I can know with full confidence that the dogmas of the Catholic Church are true, because the means by which they come to me are the organs through which the gift of infallibility is exercised. It's not a surrender of reason to do this; it is a recognition that I cannot and was never meant to be my own interpretive authority. (Tim nods.) But if the visible church is a true mediating authority, then it and only it has the trump card. The Church cannot be an immaterial concept whose true size and shape are determined by me, even if I don't realize I'm doing it! How many times, on social media, have you seen a link to a news story about suffering, or some outlandish statement by a fundie, followed by someone saying, "The Church should say/do something!" Are you asking me? Am I asking myself? A LOT. And it's annoying, precisely because no one I've ever known defines precisely what they are talking about, whether they mean "Nebulous immaterial mental concept defined by me" Church or "my ecclesial community" church. The worst part of trying to be a Protestant was the realization that these two realities had no necessary connection to each other. But they were both very real and present to me. Something had to give.

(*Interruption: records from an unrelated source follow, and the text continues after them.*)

First-principles data

C14H20CaO2 in No. 43
functional: r2SCAN+rVV10
hydrostatic pressure coefficient of the energy gap: -59.7 meV/GPa
theoretical volume deformation potential of the band gap a_V: 0.70 eV
theoretical direct band gap deformation potential ∂E_g,dir/∂ln V: 0.55 eV
modulus of hydrostatic compression: 11.7 GPa

PbF2 in No. 225
functional: r²SCAN
hydrostatic pressure coefficient of the energy gap: -4.8 meV/GPa
theoretical volume deformation potential of the band gap a_V: 0.37 eV
theoretical direct band gap deformation potential ∂E_g,dir/∂ln V: 0.25 eV
modulus of hydrostatic compression: 77.3 GPa
experiment: bulk modulus = 60.17 GPa (fluorite, 298 K, adiabatic, from single-crystal elastic constants, resonance)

* intermetallic CaNiCu (space group Imma, #74): DFT (r2SCAN) ε_1 at 633 nm -8.1, ε_2 at 633 nm 15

Simulation summary

PBEsol predicts that ZnV2O6 (C2) has an average electron effective mass of 3.35 m_e.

Simulation summary

Crystal & Symmetry & Case & Method & Remark & Result \\
\hline
hexagonal Ag4CuAl5 & P-6m2, no. 187 & - & PBEsol & - & a-axis lattice constant 2.901 Å; unit-cell parameter c 21.52 Å; crystallographic density Dx 6.666 g/cc; average distance from each atom to its closest neighbor 2.706 Å; smallest first-neighbour distance of copper 2.555 Å; longest Cu–neighbour distance in the first coordination sphere 2.555 Å \\
Si2AsP & - & sheet, -1% biaxial strain in its plane & AM05 & - & IP 5.41 eV \\
cubic Li2PdIn & F-43m, no. 216 & - & PET-OMat-S (machine-learned potential) & - & volume per atom 16.4 Å³ per atom \\
trigonal ordered Hg0.25Zn0.75S0.75Se0.25 & P3m1, no. 156 & - & HSE06 & - & calculated minimum direct energy gap 1.794 eV \\
trigonal Ge2SbInTe5 & P3m1, no. 156 & - & PBE & doubtful: it includes the strain energy of another functional's geometry & ΔEf -0.14 eV/atom \\
zinc-blende silicon carbide & - & - & PBEsol & - & total energy with respect to the R3m structure 0.41 meV/atom \\
trigonal In5GaN6 & P3m1, no. 156 & - & r2SCAN+rVV10 & - & calculated E_gap 0.15 eV \\
monoclinic Mg3GeO4 & Cm, no. 8 & - & LDA & - & ΔEf -2.32 eV/atom \\
tetragonal CsPbBr2Cl & P4/mmm, no. 123 & (100) in-plane biaxial strain of -1.6% & SevenNet-0+D3(BJ) (machine-learned potential) & - & volume per atom 39.0 Å³ per atom \\
rhombohedral ordered CdSn0.5Ge0.5O3 & R3, no. 146 & (0001) in-plane biaxial strain of +0.5% & PBE & - & directionally averaged hole effective mass (harmonic mean) 2.135 m_e; elastic strain energy 0.536 meV/atom; average in-plane stress (tensile positive) 1.648 GPa \\
MgGeN2 & R3m & +2% biaxial strain in the (0001) plane, other dimensions held & LDA & - & elastic strain energy 10.34 meV/atom; average in-plane stress (tensile positive) 6.746 GPa \\
HfZr2TiO8 & I-4 & +1% uniaxial strain along [001] & PBE & - & directionally averaged hole effective mass (harmonic mean) 1.589 m_e \\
DFT results

CuO2 [Pbca] by r²SCAN+U+rVV10 → magnetic moment 0.00 μB/atom
(112)-oriented AlRe4WTa2 surface [I4/mmm, no. 139] by r2SCAN → surface energy 3.52 J/m2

There are literally millions of ordinary evangelical Protestants in the US alone who wouldn't dare question the doctrinal pronouncements of those in authority over them. They believe those people sent by God, and gifted to declare truth when challenged. But it is at this point that the history-based critique from the Catholic Church has its greatest power. "Were they in fact sent by God?" says Holy Mother Church.

Others see no problem with a concept that has no referent in the physical world. They're just reading the Bible maybe, loving Jesus, and loving people. Most often, to be honest, I've found these people to be ones who don't like to think too hard. When the God of grace moves them out of this warm complacency, it's because they don't recognize the Jesus someone is offering. They end up in the previous paragraph. And then, God willing, they come Home.

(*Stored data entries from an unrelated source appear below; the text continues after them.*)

compound; space group; system; theory; remark; defect formation enthalpy ΔH_f [eV]
Al3Ru2; I4/mmm, No. 139; neutral Al_Ru defect, supercell of 25 atoms, under aluminum-rich conditions; optB88-vdW; doubtful: it includes the strain energy of another functional's geometry; 0.1
Mg4O5Zn; R-3m, No. 166; neutral V_O defect (site 2 of 3), 40 atoms per supercell, pure elements as reference; LDA; doubtful: it includes the strain energy of another functional's geometry; 7.4
BiGeSb3Te7; P3m1, No. 156; neutral V_Sb defect (site 2 of 3), 36 atoms per supercell, pure elements as reference; MACE-MPA-0 (machine-learned potential); doubtful: it includes the strain energy of another functional's geometry; 0.8
AlGa6O12Sc; P1, No. 1; neutral Sc_Ga defect (site 1 of 6), 40 atoms per supercell, pure elements as reference; PBEsol; doubtful: it includes the strain energy of another functional's geometry; -4.3
1T-HfS2; P-3m1, No. 164; neutral V_S defect, supercell of 27 atoms, under hafnium-rich conditions; r2SCAN+rVV10; doubtful: it includes the strain energy of another functional's geometry; 1.7
CuAu-ordered Ga2SbAs; P-4m2; neutral Sb vacancy, 32-atom cell, from the pure elements; PBE; -; 2.3
GeO4Si; Cmmm, No. 65; neutral V_O defect (next to 2 Ge and 1 Si), 24 atoms per supercell, pure elements as reference; MACE-MPA-0 (machine-learned potential); -; 5.1
MgCd2ZnS4; Pm; neutral S interstitial, under -1.2% of biaxial strain in the (001) plane ({10-10} on the underlying hexagonal axes), 32-atom cell, from the pure elements; PBEsol; -; 0.9
BiGa2Se4; P4/nnc, No. 126; neutral Cu_i defect, 28 atoms per supercell, pure elements as reference; rev-vdW-DF2; doubtful: it includes the strain energy of another functional's geometry; 1.4
HfSe6Sr; -; neutral V_Se defect (13-fold site) in a sheet, 32 atoms per supercell, pure elements as reference; PET-MAD-S 1.6 (machine-learned potential); -; 1.6
GaAlPSb; R3m; neutral Ga vacancy, 28-atom cell, from the pure elements; PBE; -; 1.6
shandite Co3InS2Sn; -; neutral Co_In defect, 28 atoms per supercell, pure elements as reference; PBE; doubtful: it includes the strain energy of another functional's geometry; 2.4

| crystal | symmetry | method | result |
|---|---|---|---|
| B2 TlY | - | r²SCAN | K<sub>0</sub> 61 GPa |
| monoclinic FeMnY<sub>2</sub>Ge<sub>2</sub>C | #8 | r²SCAN | magnetization 0.090 T; spin polarization at the Fermi level 20 % |
| orthorhombic La-Pt-Ga compound LaPtGa<sub>4</sub> | #63 | r²SCAN | formation energy -0.74 eV per atom |
| monoclinic Pd<sub>3</sub>NiTi<sub>2</sub>HfAs<sub>4</sub> | #6 | r²SCAN | DOS(E<sub>F</sub>) 0.16 per eV per atom |
| monoclinic Rb<sub>2</sub>Co<sub>2</sub>PaO<sub>6</sub> (rubidium cobalt protactinium oxide) | #8 | r2SCAN+U | shortest Co–O distance 1.77 angstrom; shortest Pa–O distance 2.10 angstrom; shortest Rb–O distance 2.97 angstrom |
| CuMgPtO4 | Imma | r2SCAN+U | average on-site plus induced spin moment μ<sub>s</sub> per Cu 1 μ_B |
| monoclinic Y<sub>5</sub>Ta<sub>2</sub>O<sub>12</sub> (yttrium tantalum oxide) | #12 | r²SCAN | R(450 nm) 12 %; R(550 nm) 11 %; R(633 nm) 10 %; R(650 nm) 9 % |
| tetragonal Sr-Ga compound SrGa<sub>6</sub> | #123 | r²SCAN | Ga 4s electron count per atom (filled states) 1.1; normalized first moment of the occupied Ga 4s projected density of states about E<sub>F</sub> -6.66 eV; Ga 4p electron count per atom (filled states) 2.2; normalized first moment of the occupied Ga 4p projected density of states about E<sub>F</sub> -3.44 eV |
| triclinic C<sub>16</sub>H<sub>18</sub>CuO<sub>10</sub> | #2 | r2SCAN+rVV10 | Pugh's ratio B/G 2.42; longitudinal wave velocity 4.05 km/s; sound velocity v<sub>T</sub> (shear mode) 2.09 km/s; average speed of sound 2.34 km/s; Debye temperature θ<sub>D</sub> 335 K; minimum lattice thermal conductivity 1.1 W m-1 K-1 |
| Ba2RhSb | Amm2 | HSE | calculated band gap E<sub>g</sub> 0.00 eV |
| Na2CuV2O4F6·2H2O | P21/c | r²SCAN | average volume per atom 10.3 Å³/atom |
| La6AuAs5 | C2/m | r2SCAN+rVV10 | second-order elastic constant C<sub>11</sub> 113 GPa; second-order elastic constant C<sub>12</sub> 40.6 GPa; second-order elastic constant C<sub>13</sub> 54.0 GPa; second-order elastic constant C<sub>22</sub> 115 GPa; second-order elastic constant C<sub>23</sub> 52.9 GPa; second-order elastic constant C<sub>33</sub> 103 GPa |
Simulation summary

HSE06 ΔSCF on r2SCAN+rVV10 geometries predicts that a surface Mg atom (bonded to 5 O, and to O of the adsorbate; 0.1 Å above the adsorbate-free surface's top heavy atom; one of 2 alike) beside reacted acetylacetone (enol) (split into C5H7O2 (on Mg) and H (on O)) on bare MgO(100) (coverage 0.71 per nm²) (remark: other products may be lower) has a Mg 2p3/2 chemical shift referenced to the substrate's own Mg 2p3/2 line of 0.58 eV.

Perhaps some element of the historical data fails to make the point for you that the Catholic Church is the Church founded by Jesus Christ. I understand that, and respect that. The data only serves to make the claim very plausible, not absolutely certain. But one cannot escape the realities I have laid out above. It is at bottom unreasonable to believe any particular set of doctrine X under these conditions over against another set Y under the same conditions. I was more open to the Catholic claims when I saw this.